Other sources of income are the interest on foreign currency investments held by the System; fees received for services provided to depository institutions, such as check clearing, funds transfers, and automated clearinghouse operations; and interest on loans to depository institutions (the rate on which is the so-called discount rate). After paying its expenses, the Federal Reserve turns the rest of its earnings over to the U.S. Treasury.
The Fed is a major investor of the Treasury and Treasuries are a major investment of the Fed. Any perceived threats to this relationship, like it or not, will supercede whatever one feels as fair or just. This relationship is extended to Wall Street through the Repo Market - of which primary dealers are very important. Any threat of a disturbance in this market is taken very serious by everyone involved. Bear Stearns was a player in this market, and thus its perceived financial weakness was a problem to everyone involved. For an elaboration on the importance, and possibly some though behind this action see the proposal by the President's Working Group on the Financial Markets regarding the formation of "NewBank" in 2005.

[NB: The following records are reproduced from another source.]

{"compound": "Ga4Ni3PO12", "space_group": "P1", "method": "ML-r²SCAN+U", "electron effective mass [electron masses]": 7.5}
{"compound": "Ba10CeSc4Br4O16", "space_group": "P-1", "method": "ML-r²SCAN+rVV10", "electron effective mass [electron masses]": 41}
{"compound": "Cs2HgSnS4", "space_group": "C2/m", "method": "ML-r²SCAN+rVV10", "electron effective mass [electron masses]": 0.46}
{"compound": "SrCaMnS3", "space_group": "Pnma", "method": "ML-r2SCAN meta-GGA", "electron effective mass [electron masses]": 0.83}
{"compound": "CsRaSiAgTe2Se2", "space_group": "Pnma", "method": "ML-r2SCAN meta-GGA", "electron effective mass [electron masses]": 0.66}
{"compound": "NaSiS2", "space_group": "P2/m", "method": "ML-r²SCAN+rVV10", "electron effective mass [electron masses]": 0.56}
{"compound": "Lu2Si2O7 (lutetium pyrosilicate)", "space_group": "Pnma", "method": "ML-r2SCAN meta-GGA", "electron effective mass [electron masses]": 0.47}
{"compound": "CaCrNi3O7", "space_group": "P21", "method": "ML-HSE06 with spin-orbit coupling where it matters, over all directions", "electron effective mass [electron masses]": 4.9}
{"compound": "Be15MoS16", "space_group": "Pmma", "method": "ML-r2SCAN meta-GGA", "electron effective mass [electron masses]": 2.00}
{"compound": "ordered Zn0.5Cd1.5Se2.5S0.5", "space_group": "Pbcn", "method": "ML-r²SCAN+rVV10", "electron effective mass [electron masses]": 0.229}
{"compound": "ordered Ba0.5Ca0.5SeO4", "space_group": "P-1", "method": "ML-r²SCAN+U", "electron effective mass [electron masses]": 0.58}
{"compound": "SrAgScTe2Se", "space_group": "Cmcm", "method": "ML-r²SCAN+rVV10", "electron effective mass [electron masses]": 0.70}
{"compound": "Rb2HfI6", "space_group": "Fm-3m", "method": "ML-r²SCAN+rVV10", "electron effective mass [electron masses]": 1.15}
{"compound": "SrVWO6", "space_group": "P1", "method": "ML-r²SCAN+U", "electron effective mass [electron masses]": 7.8}
{"compound": "Li2AuTaTe4", "space_group": "P-42m", "method": "ML-r2SCAN meta-GGA", "electron effective mass [electron masses]": 1.33}
{"compound": "Sr3CaTa2O9", "space_group": "P21/c", "method": "ML-r2SCAN meta-GGA", "electron effective mass [electron masses]": 1.08}
{"compound": "BaLa2MgO5", "space_group": "Immm", "method": "ML-r2SCAN meta-GGA", "electron effective mass [electron masses]": 0.83}
{"compound": "Ra2P2S6", "space_group": "Cm", "system": "carriers: both", "method": "ML-HSE06 with spin-orbit coupling where it matters, over all directions", "electron effective mass [electron masses]": 0.78}
{"compound": "NaNb2B2O9", "space_group": "Cc", "method": "ML-r2SCAN meta-GGA", "electron effective mass [electron masses]": 6.1}
{"compound": "NiWO(AsO4)2", "space_group": "Pnma", "method": "ML-r²SCAN+U", "electron effective mass [electron masses]": 2.73}
{"compound": "Tl2Pt2O7 pyrochlore", "method": "ML-r2SCAN meta-GGA", "electron effective mass [electron masses]": 0.45}
{"compound": "Ca2ZnFe(CO3)4", "space_group": "P3m1", "method": "ML-r²SCAN+U", "electron effective mass [electron masses]": 4.1}
{"compound": "C26H22CuN8O12", "space_group": "P-1", "method": "ML-r2SCAN meta-GGA", "electron effective mass [electron masses]": 21.3}
{"compound": "RbNa2VO4", "space_group": "I-42m", "method": "ML-r2SCAN meta-GGA", "electron effective mass [electron masses]": 2.8}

| compound | symmetry | theory | density of states at the Fermi level [per eV per atom] |
|---|---|---|---|
| YIn<sub>2</sub>Te<sub>4</sub> | C2/m | ML-r2SCAN+rVV10 | 0.265 |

# Surrogate-model predictions for materials that may not exist (not first-principles results)

[ML-r2SCAN] orthorhombic Al8Zn3Ca3 [Immm]: solar absorptance at zero transmittance = 34 %
[ML-r2SCAN] tetragonal GaAg2SrSe4 [I-4]: solar absorptance at zero transmittance = 77 %
[ML-r2SCAN] SrCa3Sb4 [P-62m]: solar absorptance at zero transmittance = 62 %
[ML-r2SCAN] tetragonal Ir2TiLaSi [I-4m2]: solar absorptance at zero transmittance = 47 %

Neural-network predictions for real and hypothetical materials (not calculations)

formula	method	remark	work of separation [J/m²]
body-centered tetragonal In (101)/cubic Ag2O (110) stack	ML-r²SCAN+rVV10	this method failed a lab check	1.90
Pm-3n V3Sb(110) on Im-3m Ta(110)	ML-r²SCAN+rVV10	this method failed a lab check	5.14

Estimates, from a fitted model

compound | ML-estimated band gap [electronvolts]
Ba0.85Cu0.15BiClO2: 2.22
aluminum monotelluride: 2.08
FeRhO3: 1.35
Y2Se2.2S0.8: 2.32
Os0.6Ru0.4S2: 1.61
Eu2SmInTe5 (Cmc21): 1.08
BaDyAgTe3: 1.42
GdCd3P3: 0.95
InHCl2: 4.46
Yb1.94C0.06S3: 2.23
Ca0.02Sr0.98HfO3: 6.13
BiI0.07Br0.93O: 2.38
CsPr2Ag3Se5: 1.71
HoMnS0.06O2.94: 1.56
Co3In2(AsO4)4: 2.76
Ta3Cl8: 1.24
PPdS3: 2.02
AgHg2GaTe4: 0.33
Eu1.95Ba1.05P2S8: 2.55
NiH2SeO4 (Pnma): 4.06
LiIn5S8: 2.16
CsH3(SO3)2: 6.60
Cs1.96Ni0.04Nb4S4O19: 3.28
MgCr2H2O8: 2.56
Estimates, from a fitted model

Columns: ML-estimated indentation hardness [GPa]; ML-estimated bulk modulus [GPa]; ML-estimated mean atomic volume [Å³]
Ti0.2Nb0.8C | 29, 290, 10.9
YAlTe2 | 2.0, 40, 28
Li6.67Sn1.97In0.03 | 2.0, 28, 18.0
SrMo(CS3)2 | 2.2, 32, 21
CoAsTe | 8, 120, 18.1
ZnCu2SiSe3S | 3.4, 78, 20
In0.12Al1.88S3 | 4.1, 74, 18.5
SrCeCuO3 | 5.6, 90, 16.0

4) JPMorgan is one of the two clearing banks for government securities (Bank of New York is the other one). If you look at how their stocks have performed since this crisis hit, you will find that they have done quite well. They have also been the only two banks that really have been "immune" from the subprime crisis, which probably isn't a coincidence, given their importance. If the proverbial shit hits the fan, these banks will get a good deal. It may not be fair. It definitely isn't the free markets. It's just how it is.

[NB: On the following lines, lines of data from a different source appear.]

Values estimated by a neural network for known or invented materials (not first-principles results)

| Formula | Symmetry | System | Method | Remark | Result |
|---|---|---|---|---|---|
| Sb(01-12)–single-layer GeS interface | - | - | ML-r²SCAN+rVV10 | - | rigid work of separation 0.4 J/m^2 |
| Co72Y28 glass | - | - | ML-r2SCAN | a learned potential made the glass | mass density (ρ) 6.9 g/cm^3 |
| monoclinic ytterbium thallium bismuth oxide (Yb3Tl3Bi4O12) | No. 3 | - | ML-r2SCAN | - | electronic dielectric constant 5.7 |
| Cmcm Ca3VN3(001) on Pm-3m SrTiO3(110), fit 2 | - | - | ML-r²SCAN+rVV10 with HSE06 band edges | - | valence band offset (Ca3VN3 relative to SrTiO3) 2.3 eV |
| amorphous Ge0.94Mg0.06OxNy (N/(N+O) = 0.21) | - | - | ML-r2SCAN | a learned potential made the glass | energy of formation (E_form) -1.8 eV/atom |
| In0.875Al0.125As0.875Sb0.125/In0.375Al0.625As0.6875P0.3125 heterostructure, coherently strained to (001)-oriented InAs | - | - | ML-HSE06 + spin-orbit coupling | this method failed a lab check | valence band offset (In0.875Al0.125As0.875Sb0.125 relative to In0.375Al0.625As0.6875P0.3125) 0.2 eV |
| hexagonal La3CuSiSe7 | No. 173 | (11-20) surface | ML-RPBE | - | ΔE_H (RPBE) 0.6 eV |
| orthorhombic rubidium neodymium fluoride (Rb2NdF5) | No. 62 | (1 1 1) surface | ML-r²SCAN+rVV10 | 4f levels left out | valence band maximum below the vacuum level 7.0 eV |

# Approximate values from a learned model for known or invented materials

With ML-r2SCAN, we obtain for HfPt2PbO8 (P21212) (at 300 K) a lattice thermal conductivity κ_pure of isotopically pure material of 9.8 W/mK.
# Machine-learning estimates (not first-principles results)

ML-r2SCAN run on Cu₂SrGe₂O₇ in Pnma finished: energy offset of the next same-spin conduction band = 0.00 eV
ML-r²SCAN+U+rVV10 run on CrRb₃Cl₆ in P6₃/mmc finished: energy offset of the next same-spin conduction band = 0.01 eV
ML-r2SCAN run on Cu₃Na₂Ge₄O₁₂ in P1̄ finished: energy offset of the next same-spin conduction band = 0.03 eV
ML-r²SCAN+U run on V₂MnRaO₈ in C2/m finished: energy offset of the next same-spin conduction band = 0.19 eV
ML-r²SCAN+rVV10 run on Pt₂CoRb₂Se₄ in Fmmm finished: energy offset of the next same-spin conduction band = 0.17 eV
ML-r²SCAN+rVV10 run on C₁₃H₁₁NNiO₆ in P1̄ finished: energy offset of the next same-spin conduction band = 0.07 eV
ML-r²SCAN+U run on MoBaF₇ in P2₁/c finished: energy offset of the next same-spin conduction band = 0.00 eV
ML-r²SCAN+rVV10 run on TbGdH2Cl4 in P-6m2 finished: energy offset of the next same-spin conduction band = 0.00 eV
ML-r2SCAN run on MnCaCs₂H₆ in P3̄m1 finished: energy offset of the next same-spin conduction band = 0.54 eV
ML-r2SCAN run on MnBaTe₂ in P2₁/c finished: energy offset of the next same-spin conduction band = 0.07 eV
ML-r²SCAN+U run on U₃Cs₃Ge₂O₁₃ in P6̄2c finished: energy offset of the next same-spin conduction band = 0.02 eV
ML-r²SCAN+U run on KMn2AsO6 in R3 finished: energy offset of the next same-spin conduction band = 0.19 eV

1. orthorhombic NiSi(111)/tetragonal La2O2Te(101): ML-r2SCAN+rVV10 with HSE06 band edges (remark: this method failed a lab check) n-SBH 1.59 eV
2. Cd(0001) on LaOCl(001) (matlockite structure): ML-r2SCAN+rVV10 with HSE06 band edges n-SBH 1.41 eV
3. TbCoC (space group P42/mmc), (001) facet: ML-r²SCAN workfunction 2.82 eV
4. Ta5Nb4Mo (space group P4/mmm): ML-r²SCAN plasma frequency ωp 7.54 eV
5. AlSi2P3 (space group Pnma): ML-r²SCAN predicted bandgap energy 0.93 eV
6. cubic LaPd3(110)/orthorhombic NdScO3(100): ML-r2SCAN+rVV10 with HSE06 band edges (remark: this method failed a lab check; 4f levels left out) n-SBH 2.52 eV
7. Ca2Nb2CuPdPt2 (space group R-3): ML-r²SCAN plasma frequency ωp 2.49 eV
8. Sn3CoTc2O9 (space group C2/m): ML-r2SCAN+U formation energy -1.54 eV/atom
9. K5Ba10La2Bi3O25 (space group P1): ML-HSE electronic part of the relative permittivity (εel) 3.48
10. V4GaC2P (space group P-6m2): ML-r²SCAN modulus of rigidity (G) 141 GPa
11. P63/m Nb3Se4(10-10) on P63/m Ti3Se4(10-10): ML-r2SCAN+rVV10 (remark: this method failed a lab check) work of separation 1.45 J/m²
12. amorphous Ge32Zn33Zr19Nb16 oxide: ML-r2SCAN with HSE06's shift (remark: a learned potential made the glass; this method failed a lab check) predicted optical gap E_opt from Tauc extrapolation 4.45 eV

5) Bear Stearns refused to bail out LTCM in 1998, at the dismay of the Fed and the rest of Wall Street. All along it was their prime broker and profited from all their trades. While I believe that the events leading up to and after LTCM can explain much of the financial and political history of the last 10 years, that is for another place and another time. To those who thought the treatment of Bear Stearns wasn't "fair", tell that to those on Wall Street who thought the same of Bear Stearns ten years prior. Payback's a bitch.

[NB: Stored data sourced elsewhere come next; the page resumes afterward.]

Within ML-r2SCAN+rVV10, Li(110) on NbC(110) (rock salt structure) (remark: this method failed a lab check) is found to have a work of adhesion (at most twice the metal's surface energy) of 1.1 J/m².
La2Ni3RuGe4 (space group P-4m2) was studied in ML-DFT-r2SCAN, where its cohesive energy equals 5.1 eV/atom.
Within ML-DFT-r2SCAN, AgInZrTe2S (space group I-4) is found to have an elastic constant (C33) of 54 GPa.
Within ML-DFT-r2SCAN, Ti3Cu12Sn (space group P4/mmm) is found to have a reflectance (633 nm) of 55 %.
Within ML-DFT-r2SCAN, Mn3Ru5 (space group P21/m) is found to have an elastic constant (C12) of 133 GPa.
Within ML-r2SCAN+rVV10 and r2SCAN, diantimony tritelluride (Sb2Te3) (space group P-3m1) is found to have a hole Frohlich coupling of 0.27.
Within ML-DFT-r2SCAN, SrCuRhSi2 (space group I-4m2) is found to have an elastic constant (C66) of 41 GPa.
Y4GaCSb (space group Cmcm) was studied in ML-DFT-r2SCAN, where its cohesive energy equals 5.0 eV/atom.
Within ML-r2SCAN+U, SrCo2MnF8 (space group Cmmm) is found to have a vibrational free energy (100 K) of 41 meV/atom.
Y2MnAuAl4 (space group C2) was studied in ML-DFT-r2SCAN, where its cohesive energy equals 4.2 eV/atom.
Nb3Zn2N (space group C2/m) was studied in ML-DFT-r2SCAN, where its elastic constant (C13) equals 119 GPa.
Within ML-DFT-r2SCAN, Zr3Sc15Al4Co3Au18 (space group P2/m) is found to have an interband ε2 (0.5 eV) of 78.
Within ML-DFT-r2SCAN, PdAgAu6 (space group Amm2) is found to have a lowest plasmon of 22 eV.
Sr2Zn3PtGe4 (space group P-4m2) was studied in ML-DFT-r2SCAN, where its reflectance (550 nm) equals 47 %.
Within ML-r2SCAN+rVV10, Ca2MgBiS (space group Cmc21) is found to have a cohesive energy with spin-orbit coupling of 3.5 eV/atom.
Zn2RuWS6 (space group C2) was studied in ML-r2SCAN+rVV10, where its density equals 5.4 g/cm³.
Mn2Sn (space group Cmcm) was studied in ML-DFT-r2SCAN, where its colour CIELAB (L*) equals 78.
Within ML-r2SCAN shifted to the HSE06 gap, K3Sr2NpO6 (space group C2/m) is found to have an onset of direct absorption at 10 per μm of 5.5 eV.
Mg5Cu4NiGe4Pd2 (space group Cm) was studied in ML-DFT-r2SCAN, where its interband ε2 (1 eV) equals 29.
Within ML-r2SCAN+rVV10, In5BiRh (space group P1) is found to have a states at Fermi level of 0.38 per eV per atom.
Within ML-r2SCAN+U, NaPSb2O6 (space group Pa-3) is found to have a density of 4.5 g/cm³.
Within ML-r2SCAN with HSE06 band edges, TaSi2 on H-terminated diamond(110) (remark: this method failed a lab check) is found to have a hole barrier of 0.4 eV.
Within ML-DFT-r2SCAN, Pt2Zn6N (space group P4/nmm) is found to have a reflectance (550 nm) of 49 %.
Within ML-r2SCAN+rVV10, Pnma Ni3B(010) on I4/mmm BaO2(001) is found to have an interface dipole of 0.6 eV.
Sb₂S₃(101) deposited on Bi₂Te₂S(0001)
functional: ML-r2SCAN+rVV10
remark: this method failed a lab check
ideal work of separation (W_sep): 0.21 J m-2

LaInO3/Sr0.5Ca0.5Hf0.75Sn0.25O3 on Sr0.5Pb0.5ZrO3(001)
functional: an ML model of a dielectric-dependent hybrid + spin-orbit coupling
remark: this method failed a lab check
conduction band offset ΔEc (positive if lower in the first layer): 0.96 eV

RaAg2SnS4 in Ama2
functional: ML-r²SCAN
directionally averaged lattice thermal conductivity κl at 300 K for a monoisotopic composition (Peierls–Boltzmann equation, r2SCAN): 0.54 W/m·K

interface of LaAl₀.₅Y₀.₅O₃ with BiScO₃ (substrate: PbSnO₃(001))
functional: an ML model of a dielectric-dependent hybrid + spin-orbit coupling
remark: this method failed a lab check
conduction band offset ΔEc (positive if lower in the first layer): -2.34 eV

Na4CaS4 in P-1
functional: ML-r2SCAN+U
remark: without LO-TO splitting
maximum zone-center phonon frequency (no LO-TO splitting): 398 cm^-1

RhZnIn in P-62m, (10-10) surface
functional: ML-r²SCAN
meta-GGA (r2SCAN) adsorption energy for *H: -0.39 eV

Ag2P3 in C2/m, interstitial Mg
functional: ML-HSE06
remark: further charges may be stable
ε(+/0) − Ev: 0.97 eV

interface of In₀.₃₁₂₅Ga₀.₆₈₇₅As₀.₄₃₇₅P₀.₁₂₅Sb₀.₄₃₇₅ with In₀.₇₅Al₀.₂₅As₀.₁₂₅P₀.₈₇₅ (substrate: In₀.₆₂₅Al₀.₃₇₅As(001))
functional: ML-HSE06 + spin-orbit coupling
remark: this method failed a lab check
valence band offset ΔEv (positive if lower in the second layer): 0.76 eV

non-crystalline 46.9SiO₂–38.9ZrO₂–14.3Ta₂O₅ (mol%)
functional: ML-r2SCAN+rVV10
remark: a learned potential made the glass
elastic modulus: 83 GPa

Na2LiGaAs2 in Cm, temperature: 300
functional: ML-r²SCAN
directionally averaged lattice thermal conductivity κl at 300 K for a monoisotopic composition (Peierls–Boltzmann equation, r2SCAN): 2.09 W/m·K

GeHfSe₃ in #148, (011̄2) face
functional: ML-r2SCAN+rVV10
VBM depth below vacuum: 5.32 eV

LaGa2 on CdTe(001)
functional: ML-r2SCAN with HSE06 band edges
remark: this method failed a lab check
Schottky barrier height for electrons: 0.05 eV

CdClO₃V in #62, (111) face, from the bulk band edges
functional: ML-r²SCAN
VBM depth below vacuum: 8.31 eV

AgBeCuGeS₄ in #82
functional: ML-r2SCAN+rVV10
estimated band gap: 1.47 eV

Fm-3m RbCl(100) on I4/mmm Sr4As2O(001)
functional: ML-r2SCAN+rVV10
remark: this method failed a lab check
ideal work of separation (W_sep): 0.47 J m-2

Ca₂InO₆Sb in #146
functional: ML-r²SCAN
compression modulus: 144 GPa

Approximate values from a learned model for real and hypothetical materials (not first-principles results).

At the ML-r2SCAN level, a single Si ↔ Zr site swap in bazirite (ZrBaSi₃O₉) (charge: 0) shows an energy to exchange two nearby atoms of 2.9 eV.
At the ML-r2SCAN+rVV10 level, CuSi₂P₆RuPb₂ in Cc, no. 9 (remark: without LO-TO splitting) shows a top optical phonon of 508 cm⁻¹.
At the ML-r2SCAN+rVV10 with HSE06 band edges level, Ni(001) on a BeAl₂O₄(101) substrate shows an electron barrier of 4.6 eV.
At the ML-r2SCAN+rVV10 level, WSe₂(0001) (P6₃/mmc) on a CsPbCl₃(100) (Pm-3m) substrate (remark: this method failed a lab check) shows a work of separation of 0.3 J/m².
According to ML-r2SCAN+rVV10, AgRhSe2 in P3m1 has an energy of formation of -0.3 eV per atom.
At the ML-r2SCAN+rVV10 level, Al3Sc(111) on Li-ended LiAlO2(101) (γ-LiAlO2 structure) (remark: this method failed a lab check) shows a work of separation of 0.8 J/m².
According to ML-r2SCAN+rVV10, TlI(111) (Cmcm) on a ZnCO₃(10-14) (R-3c) substrate (remark: this method failed a lab check) has a work of separation of 0.4 J/m².
At the ML-r2SCAN+rVV10 level, Au(111) on LiNbO3(11−20) (lithium niobate structure) (remark: this method failed a lab check) shows a work of separation of 0.6 J/m².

So, while, this may not change any opinions you have regarding the information. It's time to face the reality of the situation. There were many forces acting against Bear Stearns and for JPMorgan, as well as simply that the deal got done. Like it or not, that is how the world works. So while it is easy and tempting to complain about what was done, it is not constructive to simply dwell on the situation and propose alternatives knowing that they will never be examined. Rather, we should examine the real motivations for why this went down. It is not debatable whether they had the power to do this, because they just did. What should be debated is whether they should have the power, and more importantly if they do have the power, whether they should have the motivation.
Just my two cents. Would love for debate on the topic.